New is exciting. We thrill at the first we see time and space collapsing inside of Uber. We marvel at the logistics of Amazon’s same-day delivery. And we delight at the features of our upgraded smartphone. Yet all of these experiences are ones of privilege, and rest upon enormous invisible infrastructures optimized by technology, but ultimately powered by people. Uber still needs the driver working late into the night. Amazon’s warehouses still need the cheap day labor of those who pack the shipments. The materials which build our smartphones are harvested from some of the poorest areas of the world. What economic, social and psychological responsibilities do those benefitting from these products have to those powering them?
Discussion: New For Who?
Tweet:
Tiidenberg motivates that metaphors function conceptually to reflect but also construct our experience of reality.

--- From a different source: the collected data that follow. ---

Relaxed structures: Te2Se

One point defect at a time was put into a sheet of Te2Se: Te vacancy (6-fold site); Te vacancy (3-fold site); Se-on-Te antisite (3-fold site). The perfect cell has 48 atoms. Its lattice was held, and the atoms relaxed.

A sheet of Te2Se, relaxed in HSE06:
48
Lattice="16.2418 0 0 -8.1209 14.0658 0 0 0 16.5623" pbc="T T F"
Te 0 0 6.577
Te 4.06 0 6.577
Te 8.121 0 6.577
Te 12.181 0 6.577
Te -2.03 3.516 6.577
Te 2.03 3.516 6.577
Te 6.091 3.516 6.577
Te 10.151 3.516 6.577
Te -4.06 7.033 6.577
Te 0 7.033 6.577
Te 4.06 7.033 6.577
Te 8.121 7.033 6.577
Te -6.091 10.549 6.577
Te -2.03 10.549 6.577
Te 2.03 10.549 6.577
Te 6.091 10.549 6.577
Te 0 2.344 8.424
Te 4.06 2.344 8.424
Te 8.121 2.344 8.424
Te 12.181 2.344 8.424
Te -2.03 5.861 8.424
Te 2.03 5.861 8.424
Te 6.091 5.861 8.424
Te 10.151 5.861 8.424
Te -4.06 9.377 8.424
Te 0 9.377 8.424
Te 4.06 9.377 8.424
Te 8.121 9.377 8.424
Te -6.091 12.894 8.424
Te -2.03 12.894 8.424
Te 2.03 12.894 8.424
Te 6.091 12.894 8.424
Se 2.03 1.172 9.972
Se 6.091 1.172 9.972
Se 10.151 1.172 9.972
Se 14.212 1.172 9.972
Se 0 4.689 9.972
Se 4.06 4.689 9.972
Se 8.121 4.689 9.972
Se 12.181 4.689 9.972
Se -2.03 8.205 9.972
Se 2.03 8.205 9.972
Se 6.091 8.205 9.972
Se 10.151 8.205 9.972
Se -4.06 11.722 9.972
Se 0 11.721 9.972
Se 4.06 11.721 9.972
Se 8.121 11.721 9.972

A sheet of Te2Se, relaxed in PBEsol:
48
Lattice="16.1391 0 0 -8.0695 13.9769 0 0 0 16.5623" pbc="T T F"
Te 0 0 6.556
Te 4.035 0 6.556
Te 8.07 0 6.556
Te 12.104 0 6.556
Te -2.017 3.494 6.556
Te 2.017 3.494 6.556
Te 6.052 3.494 6.556
Te 10.087 3.494 6.556
Te -4.035 6.988 6.556
Te 0 6.988 6.556
Te 4.035 6.988 6.556
Te 8.07 6.988 6.556
Te -6.052 10.483 6.556
Te -2.017 10.483 6.556
Te 2.017 10.483 6.556
Te 6.052 10.483 6.556
Te 0 2.329 8.424
Te 4.035 2.329 8.424
Te 8.07 2.329 8.424
Te 12.104 2.329 8.424
Te -2.017 5.824 8.424
Te 2.017 5.824 8.424
Te 6.052 5.824 8.424
Te 10.087 5.824 8.424
Te -4.035 9.318 8.424
Te 0 9.318 8.424
Te 4.035 9.318 8.424
Te 8.07 9.318 8.424
Te -6.052 12.812 8.424
Te -2.017 12.812 8.424
Te 2.017 12.812 8.424
Te 6.052 12.812 8.424
Se 2.017 1.165 9.992
Se 6.052 1.165 9.992
Se 10.087 1.165 9.992
Se 14.122 1.165 9.992
Se 0 4.659 9.992
Se 4.035 4.659 9.992
Se 8.07 4.659 9.992
Se 12.104 4.659 9.992
Se -2.017 8.153 9.992
Se 2.017 8.153 9.992
Se 6.052 8.153 9.992
Se 10.087 8.153 9.992
Se -4.035 11.647 9.992
Se 0 11.647 9.992
Se 4.035 11.647 9.992
Se 8.07 11.647 9.992

A sheet of Te2Se, relaxed in r2SCAN:
48
Lattice="16.3543 0 0 -8.1772 14.1633 0 0 0 16.5623" pbc="T T F"
Te 0 0 6.556
Te 4.089 0 6.556
Te 8.177 0 6.556
Te 12.266 0 6.556
Te -2.044 3.541 6.556
Te 2.044 3.541 6.556
Te 6.133 3.541 6.556
Te 10.221 3.541 6.556
Te -4.089 7.082 6.556
Te 0 7.082 6.556
Te 4.089 7.082 6.556
Te 8.177 7.082 6.556
Te -6.133 10.622 6.556
Te -2.044 10.622 6.556
Te 2.044 10.622 6.556
Te 6.133 10.622 6.556
Te 0 2.361 8.424
Te 4.089 2.361 8.424
Te 8.177 2.361 8.424
Te 12.266 2.361 8.424
Te -2.044 5.901 8.424
Te 2.044 5.901 8.424
Te 6.133 5.901 8.424
Te 10.221 5.901 8.424
Te -4.089 9.442 8.424
Te 0 9.442 8.424
Te 4.089 9.442 8.424
Te 8.177 9.442 8.424
Te -6.133 12.983 8.424
Te -2.044 12.983 8.424
Te 2.044 12.983 8.424
Te 6.133 12.983 8.424
Se 2.044 1.18 9.993
Se 6.133 1.18 9.993
Se 10.221 1.18 9.993
Se 14.31 1.18 9.993
Se 0 4.721 9.993
Se 4.089 4.721 9.993
Se 8.177 4.721 9.993
Se 12.266 4.721 9.993
Se -2.044 8.262 9.993
Se 2.044 8.262 9.993
Se 6.133 8.262 9.993
Se 10.221 8.262 9.993
Se -4.089 11.803 9.993
Se 0 11.803 9.993
Se 4.089 11.803 9.993
Se 8.177 11.803 9.993

A neutral Te vacancy (6-fold site) in a sheet of Te2Se, 48-atom cell, relaxed in PBEsol:
47
Lattice="16.1391 0 0 -8.0695 13.9769 0 0 0 16.5623" pbc="T T F"
Te -2.027 10.454 6.428
Te 2.03 10.454 6.428
Te 4.035 0.01 6.505
Te 12.108 0.01 6.505
Te 6.01 3.446 6.53
Te 10.132 3.446 6.53
Te 0.002 6.899 6.52
Te 4.027 6.873 6.501
Te 8.071 6.884 6.539
Te 12.115 6.873 6.501
Te 6.099 10.446 6.463
Te 10.044 10.446 6.463
Te 0.002 13.946 6.498
Te -1.938 3.367 6.615
Te 1.941 3.367 6.615
Te -4.044 9.213 8.247
Te 4.047 9.213 8.247
Te 0.002 1.924 8.347
Te 0.002 9.294 8.308
Te 8.071 9.273 8.317
Te -2.002 12.808 8.306
Te 2.006 12.808 8.306
Te 4.022 2.292 8.419
Te 8.071 2.335 8.418
Te 12.12 2.292 8.419
Te 6.018 5.78 8.395
Te 10.125 5.78 8.395
Te -6.065 12.798 8.412
Te 6.068 12.798 8.412
Te -1.928 5.734 8.463
Te 1.931 5.734 8.463
Se -4.233 11.669 9.846
Se 4.236 11.669 9.846
Se 6.093 1.086 9.945
Se 10.05 1.086 9.945
Se 6.008 8.108 9.905
Se 10.134 8.108 9.905
Se -2.039 8.227 9.894
Se 2.042 8.227 9.894
Se 0.002 11.626 9.881
Se 2.064 1.026 10.022
Se 14.079 1.026 10.022
Se 4.002 4.597 9.994
Se 8.071 4.576 9.973
Se 12.14 4.597 9.994
Se 8.071 11.566 9.968
Se 0.002 4.863 10.076

A neutral Te vacancy (6-fold site) in a sheet of Te2Se, 48-atom cell, relaxed in r2SCAN:
47
Lattice="16.3543 0 0 -8.1772 14.1633 0 0 0 16.5623" pbc="T T F"
Te -2.07 10.582 6.417
Te 2.074 10.582 6.417
Te 4.09 0 6.491
Te 12.268 0 6.491
Te 6.076 3.498 6.515
Te 10.281 3.498 6.515
Te 0.002 6.997 6.524
Te 4.092 6.98 6.51
Te 8.179 6.955 6.547
Te 12.266 6.98 6.51
Te 6.187 10.552 6.457
Te 10.17 10.552 6.457
Te 0.002 14.099 6.48
Te -1.961 3.432 6.616
Te 1.964 3.432 6.616
Te -4.092 9.321 8.247
Te 4.095 9.321 8.247
Te 0.002 1.951 8.329
Te 0.002 9.424 8.31
Te 8.179 9.417 8.282
Te -2.01 12.993 8.281
Te 2.013 12.993 8.281
Te 4.084 2.337 8.379
Te 12.274 2.337 8.379
Te 8.179 2.4 8.44
Te 6.08 5.88 8.401
Te 10.278 5.88 8.401
Te -1.936 5.809 8.484
Te 1.939 5.809 8.484
Te -6.105 12.96 8.468
Te 6.109 12.96 8.468
Se 6.186 1.11 9.928
Se 10.172 1.11 9.928
Se 6.061 8.175 9.91
Se 10.297 8.175 9.91
Se -2.057 8.365 9.899
Se 2.06 8.365 9.899
Se -4.309 11.838 9.88
Se 0.002 11.8 9.867
Se 4.312 11.838 9.88
Se 2.066 1.013 10.009
Se 14.292 1.013 10.009
Se 4.032 4.64 9.993
Se 8.179 4.581 9.989
Se 12.326 4.64 9.993
Se 8.179 11.7 9.976
Se 0.002 5.015 10.114

A neutral Te vacancy (3-fold site) in a sheet of Te2Se, 48-atom cell, relaxed in PBEsol:
47
Lattice="16.1391 0 0 -8.0695 13.9769 0 0 0 16.5623" pbc="T T F"
Te 4.019 0.025 6.483
Te 8.076 0.025 6.483
Te 12.145 0.018 6.518
Te 16.089 0.018 6.518
Te 6.048 3.517 6.553
Te 2.011 3.558 6.561
Te 10.084 3.558 6.561
Te 3.987 6.995 6.586
Te 8.109 6.995 6.586
Te -2.022 10.447 6.575
Te 2.004 10.422 6.556
Te 6.048 10.432 6.594
Te 10.092 10.422 6.556
Te -3.962 6.915 6.671
Te -0.082 6.915 6.671
Te -6.068 12.761 8.302
Te 2.024 12.761 8.302
Te 4.044 2.379 8.361
Te 8.051 2.379 8.361
Te -2.022 5.473 8.403
Te -2.022 12.843 8.363
Te 6.048 12.821 8.372
Te -0.019 2.369 8.467
Te 12.114 2.369 8.467
Te 1.998 5.84 8.474
Te 10.097 5.84 8.474
Te 6.048 5.883 8.474
Te -3.952 9.282 8.518
Te -0.092 9.282 8.518
Te 3.994 9.328 8.45
Te 8.101 9.328 8.45
Se 1.814 1.24 9.902
Se 6.048 1.197 9.936
Se 10.282 1.24 9.902
Se -4.063 11.775 9.949
Se 0.019 11.775 9.949
Se 14.117 1.137 10.023
Se 4.069 4.635 10
Se 8.026 4.635 10
Se 1.978 8.145 10.049
Se 6.048 8.124 10.028
Se 10.117 8.145 10.049
Se 3.984 11.657 9.96
Se 8.111 11.657 9.96
Se 0.04 4.574 10.078
Se 12.055 4.574 10.078
Se -2.022 8.412 10.131

A neutral Te vacancy (3-fold site) in a sheet of Te2Se, 48-atom cell, relaxed in r2SCAN:
47
Lattice="16.3543 0 0 -8.1772 14.1633 0 0 0 16.5623" pbc="T T F"
Te 4.056 0.014 6.472
Te 8.2 0.014 6.472
Te 6.128 3.531 6.535
Te 2.039 3.596 6.546
Te 10.217 3.596 6.546
Te 4.137 14.148 6.512
Te 8.12 14.148 6.512
Te 4.026 7.094 6.57
Te 8.231 7.094 6.57
Te -2.049 10.593 6.579
Te 2.041 10.575 6.565
Te 6.128 10.551 6.602
Te 10.215 10.575 6.565
Te -4.011 7.028 6.671
Te -0.087 7.028 6.671
Te 4.117 2.426 8.336
Te 8.14 2.426 8.336
Te -6.142 12.916 8.303
Te 2.044 12.916 8.303
Te 6.128 13.012 8.337
Te -2.049 5.547 8.385
Te 2.033 5.933 8.434
Te 10.223 5.933 8.434
Te -2.049 13.019 8.365
Te 0.021 2.392 8.523
Te 12.235 2.392 8.523
Te 6.128 5.996 8.495
Te -3.987 9.405 8.539
Te -0.111 9.405 8.539
Te 4.029 9.476 8.456
Te 8.227 9.476 8.456
Se 6.128 1.232 9.922
Se 1.818 1.27 9.935
Se 10.439 1.27 9.935
Se 14.305 1.133 10.031
Se 4.135 4.706 9.983
Se 8.121 4.706 9.983
Se 1.981 8.236 10.049
Se 6.128 8.177 10.044
Se 10.275 8.236 10.049
Se 4.01 11.77 9.965
Se 8.246 11.77 9.965
Se -4.108 11.961 9.954
Se 0.01 11.961 9.954
Se 0.016 4.608 10.064
Se 12.241 4.608 10.064
Se -2.049 8.611 10.169

A neutral Se-on-Te antisite (3-fold site) in a sheet of Te2Se, 48-atom cell, relaxed in HSE06:
48
Lattice="16.2418 0 0 -8.1209 14.0658 0 0 0 16.5623" pbc="T T F"
Te 4.031 0.017 6.545
Te 8.15 0.017 6.545
Te -2.03 10.516 6.545
Te 12.207 0.003 6.58
Te 16.216 0.003 6.58
Te 2.014 3.537 6.58
Te 6.091 3.509 6.574
Te 10.167 3.537 6.58
Te 0.01 7.009 6.58
Te 4.05 7.027 6.573
Te 8.131 7.027 6.573
Te 12.171 7.009 6.58
Te -6.084 10.553 6.574
Te 2.024 10.553 6.574
Te 6.091 10.561 6.573
Se -2.03 3.516 6.849
Te 4.047 2.346 8.397
Te 8.134 2.346 8.397
Te 6.091 5.848 8.438
Te 2.047 5.87 8.398
Te 10.135 5.87 8.398
Te -4.055 9.365 8.397
Te -0.005 9.365 8.397
Te 4.049 9.384 8.438
Te 8.132 9.384 8.438
Te -6.099 12.904 8.397
Te -2.03 12.894 8.397
Te 2.038 12.904 8.397
Te 6.091 12.875 8.398
Te -0.043 2.369 8.465
Te 12.224 2.369 8.465
Te -2.03 5.812 8.465
Se 6.091 1.142 9.937
Se -4.034 11.737 9.937
Se -0.026 11.737 9.937
Se 1.992 1.194 9.961
Se 10.189 1.194 9.961
Se 14.212 1.182 10.005
Se -0.009 4.684 10.005
Se 4.085 4.681 9.965
Se 8.096 4.681 9.965
Se 12.19 4.683 10.005
Se -2.03 8.161 9.961
Se 2.036 8.23 9.965
Se 6.091 8.205 9.975
Se 10.145 8.23 9.965
Se 4.042 11.704 9.965
Se 8.14 11.704 9.965

A neutral Se-on-Te antisite (3-fold site) in a sheet of Te2Se, 48-atom cell, relaxed in PBEsol:
48
Lattice="16.1391 0 0 -8.0695 13.9769 0 0 0 16.5623" pbc="T T F"
Te 4.021 0.008 6.526
Te 8.084 0.008 6.526
Te 6.052 3.501 6.545
Te -2.017 10.466 6.526
Te 2.024 10.479 6.545
Te 10.081 10.479 6.545
Te 12.129 0.015 6.559
Te 16.115 0.015 6.559
Te 1.992 3.508 6.559
Te 10.112 3.508 6.559
Te -0.001 6.96 6.559
Te 4.03 6.986 6.557
Te 8.075 6.986 6.557
Te 12.105 6.96 6.559
Te 6.052 10.488 6.557
Se -2.017 3.494 6.825
Te -0.03 2.347 8.448
Te 4.027 2.334 8.403
Te 8.077 2.334 8.403
Te 12.134 2.347 8.448
Te -2.017 5.789 8.448
Te 2.018 5.824 8.427
Te 6.052 5.821 8.424
Te 10.087 5.824 8.427
Te -4.035 9.309 8.403
Te 0 9.309 8.403
Te 4.032 9.319 8.424
Te 8.072 9.319 8.424
Te -6.06 12.817 8.403
Te -2.017 12.812 8.38
Te 2.025 12.817 8.403
Te 6.052 12.812 8.427
Se 1.998 1.176 9.977
Se 6.052 1.158 9.959
Se 10.107 1.176 9.977
Se 14.122 1.152 10.025
Se 4.042 4.645 9.988
Se 8.062 4.645 9.988
Se 0.011 4.665 10.025
Se 12.094 4.665 10.025
Se -2.017 8.13 9.977
Se 2.009 8.166 9.988
Se 6.052 8.153 9.992
Se 10.095 8.166 9.988
Se 4.019 11.648 9.988
Se 8.085 11.648 9.988
Se -4.029 11.651 9.959
Se -0.006 11.651 9.959

A neutral Se-on-Te antisite (3-fold site) in a sheet of Te2Se, 48-atom cell, relaxed in r2SCAN:
48
Lattice="16.3543 0 0 -8.1772 14.1633 0 0 0 16.5623" pbc="T T F"
Te 4.072 0.01 6.524
Te 8.194 0.01 6.524
Te 6.133 3.544 6.545
Te -2.044 10.603 6.524
Te 2.047 10.621 6.545
Te 10.219 10.621 6.545
Te 12.292 0.018 6.559
Te 16.328 0.018 6.559
Te 2.016 3.554 6.559
Te 10.25 3.554 6.559
Te -0.003 7.05 6.559
Te 4.082 7.078 6.553
Te 8.184 7.078 6.553
Te 12.268 7.05 6.559
Te 6.133 10.63 6.553
Se -2.044 3.541 6.839
Te 4.08 2.365 8.4
Te 8.186 2.365 8.4
Te 2.047 5.903 8.416
Te 6.133 5.896 8.425
Te 10.219 5.903 8.416
Te -4.088 9.432 8.4
Te 0 9.432 8.4
Te 4.084 9.445 8.425
Te 8.182 9.445 8.425
Te -6.142 12.988 8.4
Te -2.044 12.983 8.381
Te 2.053 12.988 8.4
Te 6.133 12.98 8.416
Te -0.033 2.379 8.46
Te 12.298 2.379 8.46
Te -2.044 5.864 8.46
Se 2.02 1.194 9.98
Se 6.133 1.17 9.957
Se 10.246 1.194 9.98
Se 14.31 1.17 10.031
Se 0.009 4.726 10.031
Se 4.101 4.709 9.986
Se 8.165 4.709 9.986
Se 12.257 4.726 10.031
Se -2.044 8.234 9.98
Se 2.04 8.279 9.986
Se 6.133 8.262 9.992
Se 10.226 8.279 9.986
Se -4.079 11.808 9.957
Se -0.009 11.808 9.957
Se 4.072 11.798 9.986
Se 8.194 11.798 9.986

Internet metaphors cluster into social, functional and social groupings which help to frame new cultural spaces of meaning around us, but also serve to divide us.
Why is this important?
When we articulate the difference between invention and innovation, we use metaphor to frame it as a discussion of understanding cultural change and new. But new for who? As we learn from Young's example of bootstrapping, even as popular technology scales, there are those who are left behind and excluded, and also those who actively resist. There are those who never had boots to begin with. When it comes to metaphors there is the motivation towards sense-making and clarity, but there is also invisible cultural motivation which excludes. The meanings we construct are personal. New is not new for all.
Even the ubiquitous global scale of social media sharing does not include everyone. Devices are cost-prohibitive economically, but new also often comes with the unforeseen consequence of psychological and social cost. Inside of new there is an inevitable collateral cost. The question here is the same - for who?
How does communication in 280 characters change the way we share what we think?
While composition in 280 characters forces a necessary crispness and clarity in thinking, inside of a platform like X it is also an infinitely renewable resource. There is no limit on the number of tweets we can send, and as such no material limit on character count other than the need to separate our thoughts into individual elements. It motivates a brevity, but it doesn't really have to.
The difference here of course is that in the context of the assignment, we only get one, which forces not just the distillation and concentration of an individual thought, but it requires an editing rigor also of thought. We have to include only what we feel is most relevant, and most clear. As such, it sharpens our thinking, cleans it, and makes every word earn its place on the page in service of the thought.
Most of my professional 'thought sharing' happens in Slack, which has echoes of X in its demands for brevity and clarity, especially for those I need to communicate with. It doesn't have a character count, but there is an accepted cultural (or at least organizational) understanding around length. For me this is primarily motivated by the attention span of the recipient, rather than the constraint of the platform. More to do with speaking to those who have limited time rather than needing to box my thoughts into a character count.